Some of the suspects "may go out for a suicide attack," Prime Minister Ranil Wickremesinghe said in an interview with The Associated Press.
Wickremesinghe spoke frankly about the greatest challenge the South Asian island nation has faced since its civil war ended a decade ago.
"This is another experience for us. Not that we are not strangers to terrorism, but this is global terrorism, so we have to ensure that we root this out," he said.
Approximately 250 people were killed in the string of suicide bombings at churches and luxury hotels in and around the capital, Colombo, Sri Lanka's health ministry said late Thursday. The death toll was revised down from previous police estimates of 359 people.
The attacks were claimed two days later by the Islamic State group, who posted a video of the man Sri Lankan officials say led the attack with seven others pledging their allegiance to the withered caliphate.
Police, meanwhile, issued a public appeal for information about three women and two men suspected of involvement in the attacks.

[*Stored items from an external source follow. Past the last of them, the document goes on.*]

Computed properties of Mo3AsP2 (P-6m2)

This crystal was modelled from Ta3AsP2 (P-6m2; itself made from TaP by substitution) by replacing Ta by Mo.

The geometry is from r2SCAN (our DFT code, 500 eV cutoff) under symmetry constraints. Values from the hybrid HSE06 (our DFT code) follow a separate relaxation.

Computing times, on virtual CPUs of a shared AMD EPYC server
Method | k-points | One run
r2SCAN (our DFT code) | 12×12×4 | 56 s on 1 CPU
r2SCAN+SOC (our DFT code) | 12×12×4 | 93 s on 1 CPU
mBEEF (VASP) | 12×12×4 | not given
HSE06 (our DFT code) | 10×10×3 | 76 s on 2 CPUs
One run is the wall time to compute the 6-atom cell from scratch, at fixed geometry with those k-points, plus any analysis of its bands, orbitals and charges, which differs between methods.

The formation energy's elemental references include orthorhombic P. The plasma energy is the unscreened one, from the bands' slopes on the Fermi surface, which was sampled on a fine grid of its own, and not on the k-mesh. It is not the plasmon's energy, which is shifted by transitions between bands. Among metals that have been measured, Drude fits to optical data mostly come within 10% of such values for simple and noble metals. They are up to about 40% lower for transition metals and their compounds, and lower still for strongly correlated ones. The mean over directions is a root mean square. The resistivity is only the part that phonons cause in a perfect, ordered crystal, by the Boltzmann equation with harmonic phonons and no thermal expansion. In tests, half of 74 compounds measured 1.1 to 2 times r2SCAN's value, or 1.2 to 2.1 times PBEsol's, in part from their defects. A quarter measured more, carbides often several times as much, and a few about a third less than was computed. The mean over directions is the inverse of the mean conductivity, and is near a polycrystal's value. HSE06 tends to make a metal's bands too wide and its moments too large, so a GGA is often nearer to measurement.

{"space_group": "P-6m2 (No. 187)", "abc_angstrom": [3.267, 3.267, 9.717], "angles": [90, 90, 120], "sites": [["P", "2g", 0, 0, 0.1628], ["As", "1b", 0, 0, 0.5], ["Mo", "1e", 0.6667, 0.3333, 0], ["Mo", "2i", 0.6667, 0.3333, 0.3242]]}

Property | Method and value
Formation energy (eV/atom) | r2SCAN gives −0.561, HSE06 gives −0.600
Volume per atom (Å³) | r2SCAN gives 14.97, HSE06 gives 14.61
Resistivity from phonons at 300 K (mean over directions), in μΩ cm | r2SCAN gives 12.9
Drude plasma energy (mean over directions), in eV | r2SCAN gives 5.29

It has no band gap in r2SCAN, and the states at the Fermi level are mainly Mo d. It has none in HSE06 either.

At 0 K, r2SCAN finds no imaginary vibration in a supercell of 300 atoms.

Wickremesinghe also said that the father of two of the suspected suicide bombers, Colombo spice dealer Mohammad Yusuf Ibrahim, had been arrested. He described him as a leading businessman active in politics known as "Ibrahim Hajiar," a Sri Lankan term for Muslims who have gone on religious pilgrimages to Mecca.
The prime minister expressed doubt about Ibrahim's complicity in the attack.

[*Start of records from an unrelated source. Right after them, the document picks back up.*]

Crystal record: NaH2Sb3O9 (P-1)

This crystal was modelled from NaH2As3O9 (P-1) by replacing As by Sb.

VASP relaxed the cell in r2SCAN, with PBE PAW potentials (H, O, Na_pv, Sb), a 520 eV cutoff, Gaussian smearing of 0.02 eV. That geometry also served for the hybrid HSE06@PBE (GPAW). A copy was also relaxed with PBEsol (VASP).

Computing times, on virtual CPUs of a shared server
Method | k-points | One run
r2SCAN (VASP) | 3×3×3 | not given
r2SCAN (GPAW) | 3×3×3 | 36 min on 16 CPUs
PBEsol (VASP) | 3×3×3 | not given
LAK (VASP) | 3×3×3 | not given
HSE06@PBE (GPAW) | 2×2×2 | 4.5 min on 16 CPUs
One run is the wall time to compute the 30-atom cell from scratch, at fixed geometry with those k-points, plus any analysis of its bands, orbitals and charges, which differs between methods.

Property | r2SCAN | HSE06@PBE | PBEsol
Band gap (eV) | 2.41 | 3.63 | 1.67
Formation energy (eV/atom) | −1.386 | n/a | −1.323
Volume per atom (Å³) | 13.02 | n/a | 13.10
Harmonic-mean electron mass (m_e) | 0.426 | n/a | 0.400

In r2SCAN the gap is nearly direct; the valence edge is mainly O p; the conduction edge is mainly O p, Sb s and O s. In GPAW, r2SCAN gives a band gap of 2.69 eV. Local-orbital PBE+D3(BJ) in the program CP2K has no result, as its relaxation didn't settle in 14 steps.

At 0 K, the machine-learned potential SevenNet-l3i5 finds no imaginary vibration at the zone centre.

Triclinic, P-1 (No. 2), with a = 7.611 Å, b = 7.893 Å, c = 8.239 Å, α = 107.3°, β = 106.5°, γ = 112.3°
H 2i (0.186, 0.439, 0.078), 2i (0.219, 0.431, 0.638)
O 2i (0.375, 0.101, 0.978), 2i (0.754, 0.555, 0.021), 2i (0.081, 0.402, 0.196), 2i (0.083, 0.001, 0.256), 2i (0.627, 0.152, 0.673), 2i (0.291, 0.258, 0.663), 2i (0.152, 0.515, 0.622), 2i (0.510, 0.290, 0.428), 2i (0.822, 0.136, 0.458)
Na 2i (0.716, 0.216, 0.019)
Sb 2i (0.215, 0.184, 0.848), 2i (0.335, 0.076, 0.475), 2i (0.189, 0.617, 0.432)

"People like that would not have wanted their sons to blow themselves up," he said.
Sri Lankan authorities have blamed a local extremist group, National Towheed Jamaat, whose leader, alternately named Mohammed Zahran or Zahran Hashmi, became known to Muslim leaders three years ago for his incendiary online speeches.
On Wednesday, junior defense minister Ruwan Wijewardene said the attackers had broken away from National Towheed Jamaat and another group, which he identified only as "JMI."
Wijewardene said many of the suicide bombers were highly educated and came from well-to-do families.
The prime minister said it appeared that Sri Lanka's wealthiest and best-traveled Muslims were most susceptible to the doctrine professed by the Islamic State group.
"They were too educated and therefore, they were misled," Wickremesinghe said.
The bombers were wealthy enough to have financed the entire operation themselves, though they would have needed outside help for training and bomb-building expertise, Wickremsinghe said.
He said that authorities still hadn't confirmed whether Zahran, who was supposed to have led one of suicide missions, was among the corpses recovered from the scenes or still at large.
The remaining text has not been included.